I seem to have stopped using my Amiga just at the point that CD rom drives became quite widely used with the system, I personally never had one but wanted to add one now so I could install the OS properly. I ordered a buffered IDE interface and dug out an old Plextor external USB drive.
I opened up the back of the drive and disconnected the USB interface from the IDE connector on the drive and ran an IDE cable out of the box and into the Amiga. I had to make some changes to the Tooltypes of the CD driver that had been installed by OS3.9 to get it working:-
I now had a working CD ROM drive and was able to successfully install OS3.9 without problems and also install the Boing Bag 2 update. My next ambitions are to replace the external drive with an internal one, I already have a slim drive from an old Cubit box, whether I have the courage to cut a slot out of my 1200′s case is another matter, and Internet access. For now some Frontier Elite II.

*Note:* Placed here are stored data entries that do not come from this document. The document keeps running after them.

| Crystal | Symmetry | Case | observed | Method | Remark | Result |
|---|---|---|---|---|---|---|
| Cd₂MgTe₃ | #119 | - | - | GGA-PBEsol | - | calculated density 5.153 g/cm³; average nearest-neighbor distance 2.799 Å; a-axis lattice constant 4.588 Å; cell parameter along the c axis 19.35 Å; ⟨d⟩ from the Mg site to its 4 NNs 2.786 Å |
| Zr2W | Cmmm | - | - | GGA-PBEsol | - | calculated density 10.49 g/cm³; average nearest-neighbor distance 2.806 Å; a-axis lattice constant 3.296 Å; b 14.55 Å; cell parameter along the c axis 4.838 Å; ⟨d⟩ from the Zr site to its 14 NNs 3.138 Å |
| VWS₄ | #164 | - | - | PBE+D3(BJ) | - | calculated density 5.936 g/cm³; average nearest-neighbor distance 2.373 Å; a-axis lattice constant 3.146 Å; cell parameter along the c axis 23.69 Å; ⟨d⟩ from the V site to its 6 NNs 2.342 Å |
| ordered MgGe₀.₅Si₀.₅O₃ | #146 | - | - | r²SCAN | - | calculated density 4.417 g/cm³; average nearest-neighbor distance 1.847 Å; a-axis lattice constant 4.842 Å; cell parameter along the c axis 13.62 Å; ⟨d⟩ from the Mg site to its 3 NNs 2.007 Å |
| Pb₂NbSnO₆ | #25 | - | - | GGA-PBEsol | - | calculated density 8.664 g/cm³; average nearest-neighbor distance 2.106 Å; a-axis lattice constant 4.092 Å; b 8.179 Å; cell parameter along the c axis 4.135 Å; ⟨d⟩ from the Nb site to its 5 NNs 2.000 Å |
| GeBi₃SbS₇ | #156 | - | - | rev-vdW-DF2 | - | calculated density 5.854 g/cm³; average nearest-neighbor distance 2.749 Å; a-axis lattice constant 3.976 Å; cell parameter along the c axis 21.66 Å; average distance from the S site to its first coordination shell 2.824 Å |
| MnHI | #194 | - | - | GGA-PBE | - | calculated density 3.909 g/cm³; average nearest-neighbor distance 2.146 Å; a-axis lattice constant 5.042 Å; cell parameter along the c axis 7.055 Å; ⟨d⟩ from the Mn site to its 2 NNs 1.764 Å |
| PbSnCl₄ | #166 | - | - | rev-vdW-DF2 | - | calculated density 4.311 g/cm³; average nearest-neighbor distance 2.900 Å; a-axis lattice constant 4.332 Å; cell parameter along the c axis 33.26 Å; ⟨d⟩ from the Cl site to its 3 NNs 2.900 Å |
| Sr₂ZrSnO₆ | #225 | - | - | r²SCAN | - | calculated density 5.767 g/cm³; average nearest-neighbor distance 2.215 Å; a-axis lattice constant 8.214 Å; ⟨d⟩ from the Zr site to its 6 NNs 2.067 Å |
| Pb₃ZnS₄ | #166 | - | - | GGA-PBEsol | - | calculated density 7.366 g/cm³; average nearest-neighbor distance 2.807 Å; a-axis lattice constant 4.001 Å; cell parameter along the c axis 39.76 Å; ⟨d⟩ from the S site to its 6 NNs 2.849 Å |
| Ba2ScNbO6 | Pmm2 | - | - | GGA-PBE | - | calculated density 5.843 g/cm³; average nearest-neighbor distance 2.156 Å; a-axis lattice constant 4.126 Å; b 8.324 Å; cell parameter along the c axis 4.208 Å; ⟨d⟩ from the Nb site to its 6 NNs 2.041 Å |
| Au | #139 | - | Au (phase not stated): density 19460 kg/m³ (100 K) | GGA-PBEsol | - | calculated density 18.75 g/cm³; average nearest-neighbor distance 2.849 Å; a-axis lattice constant 3.471 Å; cell parameter along the c axis 2.895 Å; ⟨d⟩ from the Au site to its 14 NNs 3.034 Å |
| Cs₂Te | #225 | - | Cs2Te (Pnma): density 4.3 g/cm³ (pycnometric) | GGA-PBE | - | calculated density 3.571 g/cm³; average nearest-neighbor distance 3.902 Å; a-axis lattice constant 9.011 Å; ⟨d⟩ from the Cs site to its 4 NNs 3.902 Å |
| ordered In₀.₂₅Sc₀.₃₇₅Al₀.₃₇₅N | #6 | - | - | GGA-PBE | - | calculated density 4.356 g/cm³; average nearest-neighbor distance 1.990 Å; a-axis lattice constant 5.993 Å; b 3.379 Å; cell parameter along the c axis 10.49 Å; cell angle beta (conventional cell) 90.25 deg |
| Ge₂SbScSe₅ | #156 | - | - | rev-vdW-DF2 | - | calculated density 5.407 g/cm³; average nearest-neighbor distance 2.745 Å; a-axis lattice constant 3.961 Å; cell parameter along the c axis 15.98 Å; average distance from the Se site to its first coordination shell 2.826 Å |
| VSe₂ | #164 | - | a = 3.359, c = 6.108 Å (octahedral coordination) | PBE+D3(BJ) | not the ground state | calculated density 6.152 g/cm³; average nearest-neighbor distance 2.469 Å; a-axis lattice constant 3.298 Å; cell parameter along the c axis 5.984 Å; ⟨d⟩ from the V site to its 6 NNs 2.469 Å |
| WNbS4 | P-6m2 | - | - | r2SCAN+D3(BJ) | - | calculated density 6.008 g/cm³; average nearest-neighbor distance 2.436 Å; a-axis lattice constant 3.248 Å; cell parameter along the c axis 12.25 Å; ⟨d⟩ from the Nb site to its 6 NNs 2.452 Å |
| Ba2CuH6 | Cmce | - | - | GGA-PBEsol | - | calculated density 4.839 g/cm³; average nearest-neighbor distance 2.052 Å; a-axis lattice constant 14.60 Å; b 5.686 Å; cell parameter along the c axis 5.690 Å; ⟨d⟩ from the Cu site to its 4 NNs 1.653 Å |
| ordered BaZr₀.₅Ti₀.₅O₃ | #123 | relaxed from a Pmm2 structure | - | GGA-PBE | - | calculated density 6.021 g/cm³; average nearest-neighbor distance 2.204 Å; a-axis lattice constant 5.821 Å; cell parameter along the c axis 4.150 Å; shortest interatomic distance involving Ti 1.998 Å |
| TaVIr2 | P4/mmm | - | - | GGA-PBEsol | - | calculated density 17.61 g/cm³; average nearest-neighbor distance 2.659 Å; a-axis lattice constant 2.805 Å; cell parameter along the c axis 7.385 Å; ⟨d⟩ from the Ir site to its 13 NNs 2.793 Å |
| MnTe | P63/mmc | -2% uniaxial strain along [11-20] | unstrained MnTe (hexagonal, P63/mmc): density 6 g/cm³ (298 K) | GGA-PBEsol | not the ground state | calculated density 7.340 g/cm³; average lateral strain 0.537 % |
| B₄NAs₃ | #160 | - | - | GGA-PBE | - | calculated density 4.848 g/cm³; average nearest-neighbor distance 1.897 Å; a-axis lattice constant 3.256 Å; cell parameter along the c axis 31.55 Å; average distance from the B site to its first coordination shell 1.977 Å |
| CPb₉ | #82 | - | - | r²SCAN | - | calculated density 9.892 g/cm³; average nearest-neighbor distance 2.736 Å; a-axis lattice constant 8.967 Å; cell parameter along the c axis 7.836 Å |
| ZnTe | - | +0.75% (001) biaxial strain | unstrained ZnTe (F-43m): density 5.636 g/cm³ (300 K) | GGA-PBEsol | - | calculated density 5.699 g/cm³; average nearest-neighbor distance 2.634 Å; shortest Zn–X distance (X in the first shell) 2.634 Å; longest Zn bond length in the first coordination shell 2.634 Å; relative change in the (001) interplanar spacing -0.850 % |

I’ve been trawling through all my old equipment, trying to organise it in some meaningful manner. I decided to buy several clear storage cases in the hope of grouping related items together so I can easily select a box and its contents when I want to use certain hardware.
The process is going reasonably well although unsurprisingly I’ve underestimated the number of containers I require and one slightly irritating aspect has been finding lots of items that I didn’t realise I had and have bought duplicates of recently.
I did however unearth a D-link dwl G520+ wireless PCI card and my old Apple Airport Extreme unit. I installed the wireless card in my bridge machine which until now has lacked any form of networking and set up the Extreme to create a wireless network.
I was able to download drivers for the D-Link card and whilst I was at it I download drivers for the Leadtek Winfast Titanium 500 graphics card and Creative Labs Soundblaster Live which were already present in the bridge machine. All these drivers were still available from the respective manufacturer’s websites.
I have to say I’ve quite enjoyed using Windows 98 again, it’s relatively unfussy and very quick and snappy 0n the Pentium III I’m using. The driver installations went pretty smoothly and the D-Link card picked up the wireless network without fuss.
On firing up Internet Explorer I went into Tools/Internet Options/Connections and configured it to connect through my LAN however it wouldn’t connect to any web pages. After a bit of fiddling I entered ‘winipcfg’ in the Start/Run box and clicked on Release All and then Renew All, this did the trick, my freshly installed Windows 98 box was online.
This box now fulfils the list of criteria I set out for my perfect bridge machine:-
- Parellel Port
- Serial Port
- ISA Slot
- PCI Slots
- VGA & DVI
- CD Rom
- Floppy (5.25 & 3.5)
I thought it might be amusing at this stage to try Windows Update which took me to the relevant site but would always fail with an error when scanning the system. After searching a bit I found this site which has an unofficial pack of updates.
After installing these updates I was able to access Windows Update again and it worked so I took all the official updates I thought would be useful and installed them. Pleased with my progress I thought I’d party like it was 1999 and fire up an old game. First to hand was Destruction Derby which in fact harks all the way back to 1995.